* _What you are asked to do_:
In the thread on reviewing audio/video span annotations, what message appeared when the review recipe was tried? Please quote it.

Reviewing audio/video span annotations

Hi,
I set up a custom recipe for annotating spans in video files (using audio_manual). I tried using the review recipe to review the annotations and got a message saying: "reviewing 'audio_manual' annotations isn't supported yet".

So I tried to follow the instructions from this post (db-in). It opens the server and I see the names of my files at the bottom of the screen, but for some reason the video itself doesn't load (the video files are stored locally on my computer. In the annotation recipe I use loader=video-server, for the db-in, I tried 'video', 'video-server' and also 'jsonl').

What could be the issue? Is there maybe a better way for me to approach this?
I'd like to be able to view the manual annotations and correct them if necessary. I will eventually have two annotators, so I would need to be able to review their annotations and either choose the one to be saved into the 'gold-label' dataset, or modify and save it in the dataset.

If it helps - this is what I tried to run through the command line:

python -m prodigy OAR.video review_video_annotation_test dataset:video_annotation_test --label OAR_labels.txt --loader video-server -F OAR_video.py

(I also tried audio.manual instead of the custom recipe and without OAR_video.py)

and here's an example of the jsonl file with the annotations:

{"video": "/OAR_annotation/video_clips/02112016_las-vegas_NV/02112016_las-vegas_NV_1.mp4", "meta": {"file": "02112016_las-vegas_NV_1.mp4"}, "path": "OAR_annotation/video_clips/02112016_las-vegas_NV/02112016_las-vegas_NV_1.mp4", "_input_hash": -2137062564, "_task_hash": -1268654994, "_is_binary": false, "_view_id": "audio_manual", "audio_spans": [{"start": 0, "end": 217.0904034735, "label": "Other speaker", "id": "f306f945-05fd-4b6c-8de6-7b344d1530b1", "color": "rgba(153,50,204,0.2)"}], "answer": "accept", "_timestamp": 1735034758, "_annotator_id": "2024-12-24_12-05-02", "_session_id": "2024-12-24_12-05-02"}

I'd appreciate your help.

* _Extracted entries_:

Formula & Space group & System & Functional & Remark & Result \\
\hline
Li$_3$PO$_4$(010) (lithiophosphate type)/Rh(111) interface & - & - & ML-r²SCAN+rVV10 & this method failed a lab check & work of adhesion (limited to the metal's work of cohesion) 0.73 J m⁻² \\
Mg$_{11}$Mn$_7$V$_6$O$_{24}$ & P$\bar{4}$m2 & 300 K & ML-r²SCAN+U & - & specific-heat-weighted anharmonic phonon linewidth in percent of frequency 1.25 \\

Learned estimates of DFT results for known or invented materials.

With ML-hybrid DFT (HSE06), we obtain for CsRbNaAs (space group P-3m1, trigonal) an estimated bandgap of 0.73 eV.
Approximate values from a learned model for possibly hypothetical materials (not calculations)

Within ML-r²SCAN, orthorhombic Ho6AgIn5 (Cmmm) is found to have a bulk modulus B0 of 66 GPa. orthorhombic PdF3 (I2_12_12_1) was studied in ML-r²SCAN+U, where its predicted E_gap equals 0.58 eV. Within ML-r²SCAN, amorphous SiO2/HfO2 with an oxide layer of 50% La and 50% V, at 10.9×10¹⁴ cations/cm² (remark: a learned potential made the glass; this method failed a lab check; the HfO2 is largely crystalline) is found to have a threshold-voltage change (ΔVTH) of -0.386 V. Within ML-r²SCAN+rVV10, trigonal K4Al2V2Se11 (P-3m1) is found to have a modulus of rigidity (G) of 10.4 GPa. amorphous Al2O3 with a crystalline Ga metal gate was studied in ML-r²SCAN (remark: a learned potential made the glass; this method failed a lab check), where its eWF equals 4.01 eV. Within ML-r²SCAN, rhombohedral V4Ni3 (R-3m) is found to have a plasma frequency of 2.79 eV. Within ML-r²SCAN+rVV10 with HSE06 band edges, a film of TiN(100) on FeSe2(101) (remark: this method failed a lab check) is found to have an n-type barrier height of 0.97 eV. A (010)-oriented surface of orthorhombic Ra3Sr8ZnF24 (Pnnm) was studied in ML-r²SCAN+rVV10, where its surface formation energy equals 0.61 J m-2. Within ML-r²SCAN, hexagonal Y6CoIn2 (P-62m) is found to have a formation energy of -0.33 eV per atom. The (101) surface of Ac2TiTaO3N3 (Pm) was studied in ML-r²SCAN, where its surface formation energy equals 1.42 J m-2. Within ML-r²SCAN, a-Si0.72B0.17Al0.11O0.76N0.73 (remark: a learned potential made the glass) is found to have a static dielectric constant of 6.11. Within ML-r²SCAN with HSE06 band edges, the point defect Ni_{Y} in monoclinic Y2Si2O7 (C2/m) (remark: further charges may be stable) is found to have an ε(−/0) − Ev of 1.52 eV. a-Si15As15Sb24Se46 (at.%) was studied in an ML model of a learned potential, where its specific mass equals 4.34 g cm⁻³. Within ML-r²SCAN, monoclinic MgHg2Se3 (Cc) is found to have a formation energy of -0.66 eV per atom. Within ML-r²SCAN+rVV10, trigonal Al3H7S (P3m1) is found to have an effective mass of holes of 2.26 m_e. Nb6C5 on CdZnTe2(001) was studied in ML-r²SCAN with HSE06 band edges (remark: this method failed a lab check), where its n-type barrier height equals 0.66 eV. monoclinic C15H10MnO7 (C2/c) was studied in ML-r²SCAN+rVV10, where its average electron effective mass equals 5.5 m_e. Within ML-r²SCAN+rVV10, the Hf-terminated aluminium diboride-structured HfB2(0001)/Os(0001) interface (remark: this method failed a lab check) is found to have an ideal work of separation of 5.93 J m-2. NiSb on ZnS(110) was studied in ML-r²SCAN, where its γ_int equals 1.07 J m-2. Within ML-r²SCAN, Ba8AgZn2 (P-1) is found to have a room-temperature resistivity of 176 μΩ cm. Within ML-HSE06, monoclinic AgAlS2 (P2_1) is found to have an electronic contribution to the dielectric constant of 5.20. Within ML-r²SCAN, rhombohedral Hf4C3Ge2 (R-3m) is found to have a formation energy of -0.82 eV per atom. monoclinic K5ReO6 (C2/m) was studied in ML-r²SCAN, where its electronic contribution to the dielectric constant equals 3.33. Within ML-r²SCAN, tetragonal ordered Hf1.5Ti0.5Po (P4mm) is found to have a plasma frequency of 2.51 eV.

Approximate values from a learned model for known or invented materials (not simulated directly):

Calculations on BeCu3O5Zn (space group Cm, #8) with ML-r2SCAN+U shifted to the HSE06 gap yield a long-wavelength refractive index of 2.1.
With ML-r2SCAN+rVV10 shifted to the HSE06 gap, we obtain for Rb3LaAc2S6 (space group C2/m) a long-wavelength refractive index of 2.1.
Calculations on F2H11NO2Si20 (space group P-1, #2) with ML-r2SCAN+rVV10 shifted to the HSE06 gap yield a long-wavelength refractive index of 2.5.
Calculations on CO3Rb (space group P21/c, #14) with ML-r2SCAN shifted to the HSE06 gap yield a long-wavelength refractive index of 1.54.
With ML-r2SCAN shifted to the HSE06 gap, we obtain for Gd3YB2F18 (space group I-4) a long-wavelength refractive index of 1.44.
With ML-r2SCAN shifted to the HSE06 gap, we obtain for Al2Ba3Cu3O12Y3 (space group C2/m, #12) a long-wavelength refractive index of 2.0.
With ML-r2SCAN+U shifted to the HSE06 gap, we obtain for CaF6MgZn (space group I4/m, #87) a long-wavelength refractive index of 1.43.
Calculations on As2Ge2Hf3Pt4 (space group I-42m, #121) with ML-r2SCAN shifted to the HSE06 gap yield a long-wavelength refractive index of 4.0.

Q: What does ML-DFT-r2SCAN give for PtAl2Ba in P4/mmm?
A: The modulus of elasticity in shear is 30 GPa.

Task: estimate the ML model of a dielectric-dependent hybrid+SOC result for the junction between β-Ga2O3 and β-Al0.75In0.5Ga0.75O3, pseudomorphic on β-AlIn0.25Ga0.75O3(−201) (remark: this method failed a lab check).
Answer: Ev(β-Ga2O3) - Ev(β-Al0.75In0.5Ga0.75O3) -0.3 eV

Q: What does ML-DFT-r2SCAN give for InPdSc4Zn2 in R-3m, #166?
A: The intraband plasma frequency is 3.7 eV.

Task: estimate the ML-r2SCAN+rVV10 result for cubic GaAs(111)A deposited on trigonal La2O2S(0001), lattice match 3 (remark: this method failed a lab check).
Answer: W_sep 1.1 J m⁻²

Task: estimate the ML-DFT-r2SCAN result for an amorphous SiO2–HfO2 dielectric stack incorporating a layer of Mo–Ba–O with cation fractions of 75% Mo and 25% Ba (remark: a learned potential made the glass; this method failed a lab check; the HfO2 is largely crystalline).
Answer: change in threshold voltage -0.67 V

Q: What does ML-DFT-HSE06 give for a sulfur interstitial in Be2CdS4Zn in I-42d, #122 (remark: further charges may be stable)?
A: The (+/0) charge transition level above the VBM is 0.7 eV.

Q: What does ML-r2SCAN+rVV10 give for MgSi4C4O in P-3m1?
A: The electron band mass is 0.4 m_0.

Task: estimate the ML-r2SCAN+rVV10 result for SbSe4Y in Cc, #9 (300 K).
Answer: isotope-pure lattice thermal conductivity (LTC) 1.2 W/m-K

Task: estimate the ML-r2SCAN+rVV10 result for Tl2UO2F4 in C2/m.
Answer: enthalpy of formation -2.9 eV atom⁻¹

Task: estimate the ML model of a learned potential result for amorphous As42Se58.
Answer: density 4.2 g/cm3

Q: What does ML-r2SCAN+rVV10 give for amorphous Si0.68Hf0.22Ti0.1O2 (remark: a learned potential made the glass)?
A: The modulus of elasticity is 72 GPa.

Q: What does ML-r2SCAN+rVV10 with HSE06 band edges give for P63/mmc Ti2AlC(0001) on I-42d ZnGeAs2(110) (remark: this method failed a lab check)?
A: The ΦBn is 0.4 eV.

Task: estimate the ML-r2SCAN+rVV10 result for Zr(0001) on NaF(110) (rock salt structure) (remark: this method failed a lab check).
Answer: W_sep 1.0 J m⁻²

Task: estimate the ML-DFT-r2SCAN result for AgO6RuSr2 in R3, #146 (remark: without LO-TO splitting).
Answer: highest optical phonon frequency at Γ 626 cm^-1

Task: estimate the ML-DFT-r2SCAN result for BGa7N8 in Cm, #8.
Answer: electronic part of the relative permittivity at the r²SCAN level 5.4

Q: What does ML-r2SCAN+rVV10 give for amorphous Zr0.53Si0.3Sr0.12Ti0.05OxNy (N/(N+O) = 0.32) (remark: a learned potential made the glass)?
A: The density is 4.6 g/cm3.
Properties predicted by machine learning for real and hypothetical materials (not simulated directly)

compound & space group & theory & optical permittivity ε_opt \\
\hline
As₆CaO₂₄Zr₄ & R3̄ & ML-r²SCAN & 3.0 \\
Neural-network predictions for known or invented materials:

When Gd incorporated on the Pd sublattice in Pd(TiO3)2 in No. 14 is calculated with ML-hybrid DFT (HSE06) (remark: further charges may be stable; 4f levels left out), the charge-state transition level (0/-1) referenced to the VBM is 0.29 eV.

We ran ML-hybrid DFT (HSE06) on Nb on Hf's site in HfO2 in P21/c (remark: further charges may be stable) and found that its charge-state transition level (0/-1) referenced to the VBM is 4.37 eV.

When Nb on Zr's site in ZrO2 in P21/c is calculated with ML-hybrid DFT (HSE06) (remark: further charges may be stable), the charge-state transition level (0/-1) referenced to the VBM is 4.38 eV.

We ran ML-r2SCAN with HSE06 band edges on Ge vacancy in Tl2ZnGeS4 in I-42m (remark: further charges may be stable) and found that its charge-state transition level (0/-1) referenced to the VBM is 0.60 eV.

# Properties predicted by machine learning for materials that may not exist

| compound | space group | functional | remark | result |
|---|---|---|---|---|
| Al₅SbSi₂Te₄ | C2/m, monoclinic | ML-r²SCAN+rVV10 | - | hole mass 0.57 m_e |
| ZrTa₂Ga₅ | P-3m1, trigonal | ML-r2SCAN | - | estimated band gap 0.00 eV |
| ZrN(100) on Zn₂SnO₄(010) [spinel (110)] | - | ML-r²SCAN+rVV10 | this method failed a lab check | work of separation 3.26 J/m² |
| amorphous Si₀.₈₂Al₀.₁₃Y₀.₀₅O₀.₅₀₅N₀.₉₃₇ | - | ML-r²SCAN+rVV10 | a learned potential made the glass | density 3.05 g/cm³ |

| Crystal | Space group | System | Method | Activation energy for migration [eV] |
|---|---|---|---|---|
| TaAu7 | Fm-3m | Au vacancy diffusion, path: the easiest | ML-r2SCAN on a learned potential's paths | 0.49 |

bromine in silver at 400 K by ML-r2SCAN -> free energy of segregation to grain boundaries -0.60 eV
Mg-Pd-Au-Bi compound Mg2Pd4AuBi (R-3m, rhombohedral), (11-26)-oriented surface by ML-r2SCAN -> surface energy 1.04 J/m²
cesium thallium indium selenide (CsTl2In3Se6) (C2/m, monoclinic) by ML-r2SCAN+rVV10 -> shear modulus 18.6 GPa
Re2PtP6 (Pmmn) by ML-HSE06 -> estimated band gap 0.03 eV
Sr3Rh on amorphous HfSiO4 by ML-r2SCAN (remark: a learned potential made the glass; this method failed a lab check) -> effective work function 3.66 eV
amorphous Ge-Te-As (45 at.% Te and 10 at.% As, balance Ge) by ML-r2SCAN (remark: a learned potential made the glass) -> static dielectric constant 28.7
F-43m ScNiSb(100) on P-3m1 BaMg2As2(10-11), fit 2 by ML-r2SCAN+rVV10 (remark: this method failed a lab check) -> work of separation 1.28 J/m²
lithium magnesium telluride (Li6MgTe4) (Cmcm, orthorhombic) by ML-r2SCAN+rVV10 -> formation energy -1.12 eV per atom
bilayer Ti2PSe2 by ML-r2SCAN+rVV10 (remark: this method failed a lab check) -> work of separation 0.374 J/m²
tantalum cobalt gallium antimonide (Ta2Co2GaSb) (P-4m2, tetragonal) by ML-r2SCAN+rVV10 -> formation energy -0.35 eV per atom
yttrium silver selenide (Y5AgSe8) (C2/m, monoclinic), (20-1)-oriented surface by ML-r2SCAN+rVV10 -> surface energy 0.52 J/m²
Li8TaNb7O24 (R3), (0001) surface by ML-r2SCAN -> ionization potential 7.04 eV
P4_2/mnm RuO2(101) on a P4_2/mnm TiO2(101) substrate by ML-r2SCAN+rVV10 with HSE06 band edges (remark: this method failed a lab check) -> electron barrier 1.51 eV
Ge2MgGa (P4/mmm, tetragonal) by ML-r2SCAN -> formation energy 0.11 eV per atom
a-Ti0.6Sb0.4O2.2 in contact with GaN by ML-r2SCAN with hybrid band edges (remark: a learned potential made the glass; this method failed a lab check) -> electron barrier 0.72 eV
Ba-Zn-Sn compound Ba3ZnSn3 (Cmcm, orthorhombic) by ML-r2SCAN -> estimated band gap 0.00 eV
Ra3Ge4P6 (P2_1/m, monoclinic), temperature: 300 by ML-r2SCAN+rVV10 -> mean lattice thermal conductivity with one isotope of each element at 300 K by the Boltzmann equation in r2SCAN 1.09 W/(m K)
strontium titanium fluoride (Sr2TiF8) (C2/m, monoclinic) by ML-r2SCAN -> mean electron effective mass 22.1 electron masses
MgO (Pm-3m), (111) surface by ML-r2SCAN -> surface energy 0.60 J/m²
a-ZrO2 with a Ca3Au metal gate by ML-r2SCAN (remark: a learned potential made the glass; this method failed a lab check) -> effective work function 3.55 eV
CuSiPd2 (R3m, rhombohedral) by ML-r2SCAN+rVV10 -> bulk modulus 179 GPa
amorphous silicon phosphorus boron oxide (P/(Si+P+B) = 0.16, B/(Si+P+B) = 0.14) by ML-r2SCAN+rVV10 (remark: a learned potential made the glass) -> density 2.22 g/cm³
Nb-terminated 211 MAX-structured Nb2AlC(0001)/Mo(110) interface by ML-r2SCAN+rVV10 (remark: this method failed a lab check) -> work of separation 5.43 J/m²
La6CuIn2 (P-62m) by ML-r2SCAN -> shear modulus 15.3 GPa
amorphous Te-Se-Sb-As (29 at.% Se, 21 at.% Sb and 15 at.% As, balance Te) by ML-r2SCAN with HSE06's shift (remark: a learned potential made the glass; this method failed a lab check) -> estimated Tauc gap 0.84 eV
a-SiO2 with a largely disordered Ca metal gate by ML-r2SCAN (remark: a learned potential made the glass) -> unrelaxed work of separation 3.53 J/m²
rutile-structured SnO2(110)/Ni(001) interface by ML-r2SCAN+rVV10 with HSE06 band edges -> electron barrier -0.09 eV
scandium tin telluride (Sc3SnTe2) (C2/m, monoclinic) by ML-r2SCAN+rVV10 -> plasma frequency 3.40 eV
Fr5HBr4 (I-4, tetragonal) by ML-r2SCAN+rVV10, without spin-orbit coupling, averaged at 300 K, over all directions -> mean hole mass 9.9 mₑ
amorphous Se-Ge-Ga (33 at.% Ge and 21 at.% Ga, balance Se) by an ML model of a learned potential -> density 4.72 g/cm³
ErH2/InP(110) contact by ML-r2SCAN -> interface energy -0.16 J/m²
C8H13I2NO (P2_1, monoclinic) by ML-DD-r2SCANH with spin-orbit coupling -> estimated band gap 4.96 eV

Neural-network predictions for known or invented materials

When orthorhombic Pt2TiO6 (Pbcn) is calculated with ML-DFT (r2SCAN), the shear modulus is 96 GPa. We ran ML-DFT (r2SCAN) on LiEuB3S6 (Cc) and found that its shear modulus is 13 GPa.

* _Expected output_:
"reviewing 'audio_manual' annotations isn't supported yet"